**Assigned task 1**
Check these statements against the email thread on similarity search for sentences and reply yes or no to each, quoting the exact words that decide it: (a) every row in the tables holds a sentence; (b) a single table mixes sentences in different languages; (c) Soundex and Metaphone are suitable for the search.
**Assigned task 2**
Which extension does the email thread on similarity search for sentences name in parentheses for the trigram search that was tried?

*** Text shown ***

Re: Similarity search for sentences

From: Rémi Cura <remi(dot)cura(at)gmail(dot)com>
To: Janek Sendrowski <janek12(at)web(dot)de>
Cc: PostgreSQL General <pgsql-general(at)postgresql(dot)org>
Subject: Re: Similarity search for sentences
Date: 2013-12-05 12:12:55
Message-ID: CAJvUf_tb_bdk4nCMHMfRB2XvFTUxzYW0ho6kL5ALGp2y3nKxvg@mail.gmail.com
Views: Raw Message | Whole Thread | Download mbox | Resend email
Thread:
Lists: pgsql-general

May be totally a bad idea :
explode your sentence into(sentence_number, one_word), n times , (makes a
big table, you may want to partition)
then, classic index on sentence number, and on the one world (btree if you
make = comparison , more subtel if you do "like 'word' ")

depending on perf, it could be wort it to regroup by words :
sentence_number[], on_word
Then you could try array or hstore on sentence_number[] ?

Cheers,

Rémi-C

2013/12/5 Janek Sendrowski <janek12(at)web(dot)de>

> Hi,
>
> I have tables with millions of sentences. Each row contains a sentence. It
> is natural language and every language is possible, but the sentences of
> one table have the same language.
> I have to do a similarity search on them. It has to be very fast,
> because I have to search for a few hundert sentences many times.
> The search shouldn't be context-based. It should just get sentences with
> similar words(maybe stemmed).
>
> I already had a try with gist/gin-index-based trigramm search (pg_trgm
> extension), fulltextsearch (tsearch2 extension) and a pivot-based indexing
> (Fixed Query Array), but it's all to slow or not suitable.
> Soundex and Metaphone aren't suitable, as well.
>
> I'm already working on this project since a long time, but without any
> success.
> Do any of you have an idea?
>
> I would be very thankful for help.
>
> Janek Sendrowski
>
>
> --
> Sent via pgsql-general mailing list (pgsql-general(at)postgresql(dot)org)

*** End of Text shown ***
*** Material provided ***

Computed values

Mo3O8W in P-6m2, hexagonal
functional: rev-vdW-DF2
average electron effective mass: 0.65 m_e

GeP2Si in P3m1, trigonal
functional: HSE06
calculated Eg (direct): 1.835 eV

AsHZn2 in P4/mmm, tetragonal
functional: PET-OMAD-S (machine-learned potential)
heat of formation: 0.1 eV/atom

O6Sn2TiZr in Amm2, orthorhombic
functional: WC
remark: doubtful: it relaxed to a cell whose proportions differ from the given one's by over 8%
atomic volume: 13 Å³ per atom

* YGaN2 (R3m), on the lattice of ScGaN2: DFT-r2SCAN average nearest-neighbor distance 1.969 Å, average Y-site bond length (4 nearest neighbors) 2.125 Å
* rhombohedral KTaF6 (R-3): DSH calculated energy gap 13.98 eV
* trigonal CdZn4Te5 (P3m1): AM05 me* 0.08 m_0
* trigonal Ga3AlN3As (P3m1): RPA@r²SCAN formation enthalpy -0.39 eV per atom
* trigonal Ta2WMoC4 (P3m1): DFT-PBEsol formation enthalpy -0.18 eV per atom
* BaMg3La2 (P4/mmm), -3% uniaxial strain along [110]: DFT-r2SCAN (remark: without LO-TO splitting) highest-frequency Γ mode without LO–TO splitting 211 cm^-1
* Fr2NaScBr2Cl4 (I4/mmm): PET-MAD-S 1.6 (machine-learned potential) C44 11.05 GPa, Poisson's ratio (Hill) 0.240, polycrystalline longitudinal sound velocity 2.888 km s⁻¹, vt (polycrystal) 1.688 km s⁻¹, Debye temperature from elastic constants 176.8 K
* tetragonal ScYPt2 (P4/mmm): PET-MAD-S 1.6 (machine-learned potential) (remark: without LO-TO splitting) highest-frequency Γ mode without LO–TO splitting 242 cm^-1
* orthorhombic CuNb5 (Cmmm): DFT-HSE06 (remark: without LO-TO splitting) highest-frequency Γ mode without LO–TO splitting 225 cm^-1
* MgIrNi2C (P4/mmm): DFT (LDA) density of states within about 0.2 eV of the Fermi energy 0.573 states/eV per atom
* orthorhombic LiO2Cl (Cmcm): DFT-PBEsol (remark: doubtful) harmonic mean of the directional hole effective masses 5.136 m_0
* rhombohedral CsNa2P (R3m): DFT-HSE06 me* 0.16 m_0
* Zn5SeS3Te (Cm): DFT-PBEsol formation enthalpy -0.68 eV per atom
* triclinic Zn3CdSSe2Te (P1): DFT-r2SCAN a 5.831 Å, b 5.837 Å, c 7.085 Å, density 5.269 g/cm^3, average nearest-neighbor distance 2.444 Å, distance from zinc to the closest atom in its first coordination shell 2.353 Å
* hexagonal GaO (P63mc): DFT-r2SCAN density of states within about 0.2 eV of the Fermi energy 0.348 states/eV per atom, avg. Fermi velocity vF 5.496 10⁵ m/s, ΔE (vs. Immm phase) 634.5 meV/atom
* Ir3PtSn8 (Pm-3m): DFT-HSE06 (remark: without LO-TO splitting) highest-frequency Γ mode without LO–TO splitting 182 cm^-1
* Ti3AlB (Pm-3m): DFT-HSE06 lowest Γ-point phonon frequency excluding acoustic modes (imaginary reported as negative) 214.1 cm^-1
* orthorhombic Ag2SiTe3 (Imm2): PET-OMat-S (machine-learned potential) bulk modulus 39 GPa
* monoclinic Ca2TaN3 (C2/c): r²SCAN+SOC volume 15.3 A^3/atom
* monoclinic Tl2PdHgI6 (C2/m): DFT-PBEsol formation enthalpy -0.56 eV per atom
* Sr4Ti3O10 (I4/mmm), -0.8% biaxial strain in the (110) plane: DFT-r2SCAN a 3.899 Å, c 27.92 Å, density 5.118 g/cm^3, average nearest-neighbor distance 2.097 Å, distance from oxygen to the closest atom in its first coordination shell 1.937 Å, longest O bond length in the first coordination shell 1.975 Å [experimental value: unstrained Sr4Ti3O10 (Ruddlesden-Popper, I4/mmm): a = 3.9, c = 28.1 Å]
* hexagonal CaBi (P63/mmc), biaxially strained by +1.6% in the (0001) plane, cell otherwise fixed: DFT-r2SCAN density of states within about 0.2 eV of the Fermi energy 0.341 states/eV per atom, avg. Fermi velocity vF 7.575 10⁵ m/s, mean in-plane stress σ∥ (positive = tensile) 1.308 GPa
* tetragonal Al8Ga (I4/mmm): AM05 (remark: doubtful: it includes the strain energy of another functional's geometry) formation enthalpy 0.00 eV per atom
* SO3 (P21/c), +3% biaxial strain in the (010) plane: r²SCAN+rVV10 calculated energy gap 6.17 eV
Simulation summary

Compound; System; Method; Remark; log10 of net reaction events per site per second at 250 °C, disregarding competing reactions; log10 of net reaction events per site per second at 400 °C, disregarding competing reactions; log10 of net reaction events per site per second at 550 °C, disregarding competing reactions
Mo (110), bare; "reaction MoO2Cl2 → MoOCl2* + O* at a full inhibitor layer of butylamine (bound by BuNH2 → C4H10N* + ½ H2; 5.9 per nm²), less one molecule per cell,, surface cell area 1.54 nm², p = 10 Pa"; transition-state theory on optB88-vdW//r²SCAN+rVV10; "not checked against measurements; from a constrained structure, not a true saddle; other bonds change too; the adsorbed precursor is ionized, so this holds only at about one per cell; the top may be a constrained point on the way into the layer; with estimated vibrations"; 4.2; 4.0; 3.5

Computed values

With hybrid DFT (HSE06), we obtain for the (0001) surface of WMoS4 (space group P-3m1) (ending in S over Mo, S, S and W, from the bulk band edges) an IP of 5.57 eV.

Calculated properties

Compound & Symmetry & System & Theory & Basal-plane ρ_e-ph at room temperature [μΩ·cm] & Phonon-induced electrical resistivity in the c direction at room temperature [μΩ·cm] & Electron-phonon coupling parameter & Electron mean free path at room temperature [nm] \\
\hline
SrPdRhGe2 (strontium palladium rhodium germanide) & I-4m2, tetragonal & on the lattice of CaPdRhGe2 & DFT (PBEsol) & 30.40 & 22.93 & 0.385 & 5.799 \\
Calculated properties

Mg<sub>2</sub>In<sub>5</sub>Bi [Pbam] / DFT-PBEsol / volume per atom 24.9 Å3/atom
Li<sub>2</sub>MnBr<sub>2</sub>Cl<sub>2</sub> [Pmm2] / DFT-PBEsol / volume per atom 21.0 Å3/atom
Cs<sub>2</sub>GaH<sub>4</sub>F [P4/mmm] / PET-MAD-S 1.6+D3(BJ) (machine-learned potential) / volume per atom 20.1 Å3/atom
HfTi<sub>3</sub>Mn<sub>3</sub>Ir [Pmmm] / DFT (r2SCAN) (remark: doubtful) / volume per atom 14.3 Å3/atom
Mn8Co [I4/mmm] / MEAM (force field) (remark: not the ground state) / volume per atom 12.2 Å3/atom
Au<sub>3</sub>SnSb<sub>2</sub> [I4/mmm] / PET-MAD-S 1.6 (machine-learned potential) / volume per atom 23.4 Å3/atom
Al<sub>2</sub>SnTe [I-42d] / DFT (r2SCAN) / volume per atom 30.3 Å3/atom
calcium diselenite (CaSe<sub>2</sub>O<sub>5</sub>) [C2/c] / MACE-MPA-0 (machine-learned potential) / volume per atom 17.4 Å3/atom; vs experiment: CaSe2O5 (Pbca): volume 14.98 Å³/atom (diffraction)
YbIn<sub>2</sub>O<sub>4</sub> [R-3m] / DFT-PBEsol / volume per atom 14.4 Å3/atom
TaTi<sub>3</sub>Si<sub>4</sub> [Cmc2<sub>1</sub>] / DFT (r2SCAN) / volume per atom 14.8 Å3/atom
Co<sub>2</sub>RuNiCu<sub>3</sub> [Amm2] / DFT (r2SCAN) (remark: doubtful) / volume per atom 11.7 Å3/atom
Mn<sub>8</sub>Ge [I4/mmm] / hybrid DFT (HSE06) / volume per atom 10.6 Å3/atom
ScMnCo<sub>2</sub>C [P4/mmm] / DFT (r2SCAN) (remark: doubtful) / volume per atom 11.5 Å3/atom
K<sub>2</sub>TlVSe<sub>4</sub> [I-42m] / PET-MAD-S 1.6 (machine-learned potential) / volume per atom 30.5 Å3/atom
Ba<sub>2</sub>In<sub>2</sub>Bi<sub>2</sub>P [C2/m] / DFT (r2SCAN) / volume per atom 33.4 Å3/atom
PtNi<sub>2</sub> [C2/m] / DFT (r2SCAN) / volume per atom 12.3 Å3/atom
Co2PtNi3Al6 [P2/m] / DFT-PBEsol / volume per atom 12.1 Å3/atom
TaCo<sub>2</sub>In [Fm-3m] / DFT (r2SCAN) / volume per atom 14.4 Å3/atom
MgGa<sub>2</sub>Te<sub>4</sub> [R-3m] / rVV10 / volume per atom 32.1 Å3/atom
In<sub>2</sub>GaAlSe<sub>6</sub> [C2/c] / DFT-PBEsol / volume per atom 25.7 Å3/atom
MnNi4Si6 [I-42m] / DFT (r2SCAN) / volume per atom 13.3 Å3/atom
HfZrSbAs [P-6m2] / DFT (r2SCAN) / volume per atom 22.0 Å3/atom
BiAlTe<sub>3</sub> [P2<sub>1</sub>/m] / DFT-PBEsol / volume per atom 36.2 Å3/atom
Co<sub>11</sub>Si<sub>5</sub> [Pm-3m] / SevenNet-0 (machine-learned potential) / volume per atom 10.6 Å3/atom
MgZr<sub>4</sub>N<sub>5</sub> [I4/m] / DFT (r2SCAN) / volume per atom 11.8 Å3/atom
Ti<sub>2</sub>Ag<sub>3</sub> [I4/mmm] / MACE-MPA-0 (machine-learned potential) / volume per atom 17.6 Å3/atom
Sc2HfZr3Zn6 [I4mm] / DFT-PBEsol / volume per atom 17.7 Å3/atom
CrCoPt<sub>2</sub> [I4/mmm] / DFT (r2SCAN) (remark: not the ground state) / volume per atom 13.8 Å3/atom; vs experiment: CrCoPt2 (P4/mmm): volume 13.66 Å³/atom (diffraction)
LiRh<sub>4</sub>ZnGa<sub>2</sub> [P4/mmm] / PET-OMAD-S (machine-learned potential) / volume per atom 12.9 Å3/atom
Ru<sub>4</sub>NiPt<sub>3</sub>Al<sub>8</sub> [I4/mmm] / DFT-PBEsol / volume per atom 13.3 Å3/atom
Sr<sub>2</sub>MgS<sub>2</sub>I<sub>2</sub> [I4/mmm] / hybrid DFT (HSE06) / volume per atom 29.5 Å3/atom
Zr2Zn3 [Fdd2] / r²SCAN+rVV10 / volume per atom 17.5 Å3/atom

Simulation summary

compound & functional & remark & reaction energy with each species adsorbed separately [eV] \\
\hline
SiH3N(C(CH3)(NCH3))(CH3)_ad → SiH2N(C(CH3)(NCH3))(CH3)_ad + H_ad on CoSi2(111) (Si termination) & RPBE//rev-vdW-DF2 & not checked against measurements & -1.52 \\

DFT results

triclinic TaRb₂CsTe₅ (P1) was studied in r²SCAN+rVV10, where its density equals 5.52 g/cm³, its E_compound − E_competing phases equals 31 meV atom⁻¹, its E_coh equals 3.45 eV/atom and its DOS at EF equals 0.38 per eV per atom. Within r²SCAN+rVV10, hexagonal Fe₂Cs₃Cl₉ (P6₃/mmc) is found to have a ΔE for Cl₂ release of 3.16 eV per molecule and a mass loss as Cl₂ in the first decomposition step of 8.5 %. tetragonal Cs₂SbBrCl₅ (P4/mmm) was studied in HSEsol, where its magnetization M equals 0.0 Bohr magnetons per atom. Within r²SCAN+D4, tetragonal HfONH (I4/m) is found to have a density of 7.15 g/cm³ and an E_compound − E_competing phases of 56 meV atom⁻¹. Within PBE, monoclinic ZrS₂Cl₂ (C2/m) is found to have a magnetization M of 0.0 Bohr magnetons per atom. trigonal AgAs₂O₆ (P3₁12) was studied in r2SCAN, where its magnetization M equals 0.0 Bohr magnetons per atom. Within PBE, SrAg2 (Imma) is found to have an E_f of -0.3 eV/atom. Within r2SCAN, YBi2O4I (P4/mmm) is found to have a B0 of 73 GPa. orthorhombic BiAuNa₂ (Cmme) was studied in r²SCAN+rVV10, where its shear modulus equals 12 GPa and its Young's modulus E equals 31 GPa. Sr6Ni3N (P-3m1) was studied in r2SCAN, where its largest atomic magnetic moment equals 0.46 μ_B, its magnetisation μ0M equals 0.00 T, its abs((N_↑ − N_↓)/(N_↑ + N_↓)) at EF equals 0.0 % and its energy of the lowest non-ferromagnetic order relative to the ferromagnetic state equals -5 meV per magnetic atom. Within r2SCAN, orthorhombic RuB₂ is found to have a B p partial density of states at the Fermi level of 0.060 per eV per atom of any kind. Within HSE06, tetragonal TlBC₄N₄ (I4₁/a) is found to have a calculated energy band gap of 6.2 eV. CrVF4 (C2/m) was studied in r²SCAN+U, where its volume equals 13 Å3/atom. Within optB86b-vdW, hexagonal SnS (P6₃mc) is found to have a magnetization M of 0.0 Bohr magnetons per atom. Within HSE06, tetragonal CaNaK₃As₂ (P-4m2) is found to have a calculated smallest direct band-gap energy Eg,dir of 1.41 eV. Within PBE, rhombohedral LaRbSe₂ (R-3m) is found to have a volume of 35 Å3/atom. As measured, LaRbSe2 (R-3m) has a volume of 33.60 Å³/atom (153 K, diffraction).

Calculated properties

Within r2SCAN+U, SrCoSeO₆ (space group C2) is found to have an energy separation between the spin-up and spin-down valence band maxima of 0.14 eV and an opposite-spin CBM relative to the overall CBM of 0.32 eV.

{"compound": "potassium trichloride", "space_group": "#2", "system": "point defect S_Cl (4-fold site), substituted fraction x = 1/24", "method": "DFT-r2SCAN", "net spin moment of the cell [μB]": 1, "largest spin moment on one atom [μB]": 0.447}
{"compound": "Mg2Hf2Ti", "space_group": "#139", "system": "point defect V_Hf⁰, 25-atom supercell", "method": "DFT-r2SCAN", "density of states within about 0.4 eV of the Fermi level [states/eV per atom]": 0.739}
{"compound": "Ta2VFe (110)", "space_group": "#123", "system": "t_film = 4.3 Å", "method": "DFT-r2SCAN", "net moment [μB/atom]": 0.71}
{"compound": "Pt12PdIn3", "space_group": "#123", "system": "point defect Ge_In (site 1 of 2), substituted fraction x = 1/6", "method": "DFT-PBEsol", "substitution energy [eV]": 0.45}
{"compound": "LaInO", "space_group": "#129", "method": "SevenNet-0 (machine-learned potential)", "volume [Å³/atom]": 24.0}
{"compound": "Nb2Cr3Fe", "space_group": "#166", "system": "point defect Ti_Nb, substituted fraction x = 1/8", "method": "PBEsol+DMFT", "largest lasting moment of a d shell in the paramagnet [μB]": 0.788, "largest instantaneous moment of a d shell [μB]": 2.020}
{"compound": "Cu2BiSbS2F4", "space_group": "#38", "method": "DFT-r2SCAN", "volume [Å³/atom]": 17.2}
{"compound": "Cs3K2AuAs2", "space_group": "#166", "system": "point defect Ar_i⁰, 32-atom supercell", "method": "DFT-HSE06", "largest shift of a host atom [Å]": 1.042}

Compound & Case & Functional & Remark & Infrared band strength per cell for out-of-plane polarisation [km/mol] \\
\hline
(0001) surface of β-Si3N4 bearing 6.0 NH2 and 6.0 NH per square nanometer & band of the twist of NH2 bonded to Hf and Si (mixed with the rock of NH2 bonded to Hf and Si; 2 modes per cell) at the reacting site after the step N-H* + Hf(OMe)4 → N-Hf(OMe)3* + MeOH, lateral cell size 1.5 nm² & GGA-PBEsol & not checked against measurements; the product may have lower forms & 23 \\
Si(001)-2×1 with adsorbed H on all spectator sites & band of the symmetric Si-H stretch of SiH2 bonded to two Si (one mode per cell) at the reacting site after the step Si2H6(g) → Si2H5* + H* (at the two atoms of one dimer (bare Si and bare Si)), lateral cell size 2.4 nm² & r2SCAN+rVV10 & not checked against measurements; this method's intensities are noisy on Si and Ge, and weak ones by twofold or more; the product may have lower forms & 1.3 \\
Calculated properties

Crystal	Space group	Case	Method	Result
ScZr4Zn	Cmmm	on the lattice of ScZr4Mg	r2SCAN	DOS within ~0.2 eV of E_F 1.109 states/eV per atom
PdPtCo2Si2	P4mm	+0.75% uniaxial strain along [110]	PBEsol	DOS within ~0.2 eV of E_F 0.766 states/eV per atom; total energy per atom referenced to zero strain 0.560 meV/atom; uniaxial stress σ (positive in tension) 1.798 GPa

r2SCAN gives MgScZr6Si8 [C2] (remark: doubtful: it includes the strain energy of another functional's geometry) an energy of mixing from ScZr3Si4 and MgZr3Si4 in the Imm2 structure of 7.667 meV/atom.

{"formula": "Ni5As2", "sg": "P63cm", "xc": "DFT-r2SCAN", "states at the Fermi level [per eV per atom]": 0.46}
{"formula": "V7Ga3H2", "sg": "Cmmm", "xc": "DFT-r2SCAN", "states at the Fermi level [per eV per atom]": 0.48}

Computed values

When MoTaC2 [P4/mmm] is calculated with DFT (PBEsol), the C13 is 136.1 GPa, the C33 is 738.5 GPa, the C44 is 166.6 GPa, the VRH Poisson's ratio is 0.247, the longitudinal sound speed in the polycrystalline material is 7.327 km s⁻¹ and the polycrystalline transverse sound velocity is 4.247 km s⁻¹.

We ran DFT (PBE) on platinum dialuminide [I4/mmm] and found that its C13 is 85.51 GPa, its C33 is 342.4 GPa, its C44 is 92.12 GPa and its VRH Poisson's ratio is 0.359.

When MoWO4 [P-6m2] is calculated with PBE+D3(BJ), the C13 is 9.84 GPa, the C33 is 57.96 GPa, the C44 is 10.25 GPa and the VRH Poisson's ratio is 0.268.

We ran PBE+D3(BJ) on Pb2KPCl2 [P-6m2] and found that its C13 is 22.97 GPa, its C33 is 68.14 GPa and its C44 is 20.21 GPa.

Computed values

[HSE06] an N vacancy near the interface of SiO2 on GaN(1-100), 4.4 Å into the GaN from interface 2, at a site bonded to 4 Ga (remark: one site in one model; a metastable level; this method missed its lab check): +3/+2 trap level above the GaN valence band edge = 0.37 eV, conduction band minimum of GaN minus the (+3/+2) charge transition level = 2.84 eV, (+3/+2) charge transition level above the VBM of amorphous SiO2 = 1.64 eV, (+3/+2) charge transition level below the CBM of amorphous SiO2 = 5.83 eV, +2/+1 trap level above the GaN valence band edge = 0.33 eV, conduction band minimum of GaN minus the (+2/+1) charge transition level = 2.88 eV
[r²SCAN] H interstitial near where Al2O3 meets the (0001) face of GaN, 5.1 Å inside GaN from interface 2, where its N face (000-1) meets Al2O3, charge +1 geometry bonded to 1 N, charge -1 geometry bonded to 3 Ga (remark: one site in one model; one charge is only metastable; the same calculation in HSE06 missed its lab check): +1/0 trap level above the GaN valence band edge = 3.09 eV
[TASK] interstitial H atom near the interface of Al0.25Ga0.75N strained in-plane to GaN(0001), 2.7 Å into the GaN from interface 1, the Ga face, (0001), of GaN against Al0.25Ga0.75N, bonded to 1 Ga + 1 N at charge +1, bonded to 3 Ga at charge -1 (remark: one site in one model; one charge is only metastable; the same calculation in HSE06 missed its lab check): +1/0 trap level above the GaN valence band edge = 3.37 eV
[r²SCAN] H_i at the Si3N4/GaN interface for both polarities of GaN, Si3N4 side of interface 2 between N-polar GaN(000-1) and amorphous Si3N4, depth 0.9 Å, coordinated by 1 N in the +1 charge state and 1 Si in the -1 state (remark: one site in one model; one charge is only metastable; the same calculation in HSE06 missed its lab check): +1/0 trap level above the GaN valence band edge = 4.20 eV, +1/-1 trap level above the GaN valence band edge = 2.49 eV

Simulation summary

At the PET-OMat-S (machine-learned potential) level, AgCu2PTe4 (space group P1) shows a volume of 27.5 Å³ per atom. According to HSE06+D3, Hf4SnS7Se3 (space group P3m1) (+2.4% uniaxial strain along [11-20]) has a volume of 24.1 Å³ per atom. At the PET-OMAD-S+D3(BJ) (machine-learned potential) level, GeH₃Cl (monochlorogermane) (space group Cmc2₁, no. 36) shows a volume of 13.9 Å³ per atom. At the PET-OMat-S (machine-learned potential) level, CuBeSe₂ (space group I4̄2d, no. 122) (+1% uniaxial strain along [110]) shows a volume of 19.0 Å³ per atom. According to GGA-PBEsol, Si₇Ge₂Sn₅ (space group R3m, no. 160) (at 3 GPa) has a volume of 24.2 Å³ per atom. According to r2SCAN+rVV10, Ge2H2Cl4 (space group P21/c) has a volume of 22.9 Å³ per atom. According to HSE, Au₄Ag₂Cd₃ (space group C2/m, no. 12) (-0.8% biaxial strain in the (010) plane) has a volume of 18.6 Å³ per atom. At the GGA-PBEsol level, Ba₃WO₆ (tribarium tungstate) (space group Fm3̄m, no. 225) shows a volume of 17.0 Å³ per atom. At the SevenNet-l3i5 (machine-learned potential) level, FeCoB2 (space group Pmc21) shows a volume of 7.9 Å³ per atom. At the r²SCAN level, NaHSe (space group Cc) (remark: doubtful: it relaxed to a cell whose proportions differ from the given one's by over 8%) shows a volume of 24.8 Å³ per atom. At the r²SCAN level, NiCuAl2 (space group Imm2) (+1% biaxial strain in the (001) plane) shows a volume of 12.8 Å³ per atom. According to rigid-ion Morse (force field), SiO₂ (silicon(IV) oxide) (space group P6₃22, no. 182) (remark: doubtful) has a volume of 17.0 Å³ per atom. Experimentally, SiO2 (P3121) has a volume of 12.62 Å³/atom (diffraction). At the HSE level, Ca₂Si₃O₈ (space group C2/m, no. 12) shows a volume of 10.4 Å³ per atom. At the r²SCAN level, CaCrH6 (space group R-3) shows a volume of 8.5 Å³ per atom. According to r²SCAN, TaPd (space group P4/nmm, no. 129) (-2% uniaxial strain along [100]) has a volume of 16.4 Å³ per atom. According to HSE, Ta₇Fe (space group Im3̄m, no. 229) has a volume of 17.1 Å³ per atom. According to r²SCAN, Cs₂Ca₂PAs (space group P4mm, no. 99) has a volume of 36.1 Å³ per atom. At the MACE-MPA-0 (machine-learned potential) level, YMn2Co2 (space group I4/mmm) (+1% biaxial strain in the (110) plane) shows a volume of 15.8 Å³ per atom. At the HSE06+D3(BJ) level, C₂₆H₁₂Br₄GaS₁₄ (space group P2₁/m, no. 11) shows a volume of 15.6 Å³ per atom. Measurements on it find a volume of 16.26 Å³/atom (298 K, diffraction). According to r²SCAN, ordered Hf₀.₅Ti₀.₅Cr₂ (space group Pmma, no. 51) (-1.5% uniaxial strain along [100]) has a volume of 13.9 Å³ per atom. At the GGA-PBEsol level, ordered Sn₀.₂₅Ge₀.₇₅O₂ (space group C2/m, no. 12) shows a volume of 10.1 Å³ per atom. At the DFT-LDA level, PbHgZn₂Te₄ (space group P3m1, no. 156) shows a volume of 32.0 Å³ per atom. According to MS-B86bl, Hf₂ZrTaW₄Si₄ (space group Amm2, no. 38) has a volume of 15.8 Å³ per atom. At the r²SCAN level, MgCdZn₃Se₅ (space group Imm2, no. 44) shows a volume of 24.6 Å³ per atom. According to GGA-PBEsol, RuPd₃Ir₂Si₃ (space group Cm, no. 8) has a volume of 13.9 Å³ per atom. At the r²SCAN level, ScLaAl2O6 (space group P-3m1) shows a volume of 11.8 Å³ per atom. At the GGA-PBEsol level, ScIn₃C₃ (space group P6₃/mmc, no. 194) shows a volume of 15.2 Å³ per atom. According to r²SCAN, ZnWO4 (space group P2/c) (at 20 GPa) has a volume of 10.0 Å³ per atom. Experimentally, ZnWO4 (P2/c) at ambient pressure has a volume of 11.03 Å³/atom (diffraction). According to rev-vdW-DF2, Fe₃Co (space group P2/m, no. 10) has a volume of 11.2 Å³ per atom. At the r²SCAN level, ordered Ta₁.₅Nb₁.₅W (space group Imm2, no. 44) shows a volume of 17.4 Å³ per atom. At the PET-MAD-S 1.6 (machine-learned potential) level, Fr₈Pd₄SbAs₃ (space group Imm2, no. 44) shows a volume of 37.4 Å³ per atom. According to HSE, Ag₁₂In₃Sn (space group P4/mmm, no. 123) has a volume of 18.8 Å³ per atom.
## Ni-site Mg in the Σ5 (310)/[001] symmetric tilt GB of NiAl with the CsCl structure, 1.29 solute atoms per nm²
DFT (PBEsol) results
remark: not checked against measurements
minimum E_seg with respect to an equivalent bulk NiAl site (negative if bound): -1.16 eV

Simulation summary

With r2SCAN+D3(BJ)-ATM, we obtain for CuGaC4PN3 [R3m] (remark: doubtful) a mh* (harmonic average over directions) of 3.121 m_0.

*** End of Material provided ***

**Your response 1**
(a) Yes: "Each row contains a sentence".
(b) No: "one table have the same language".
(c) No: "Soundex and Metaphone aren't suitable".

**Your response 2**
pg_trgm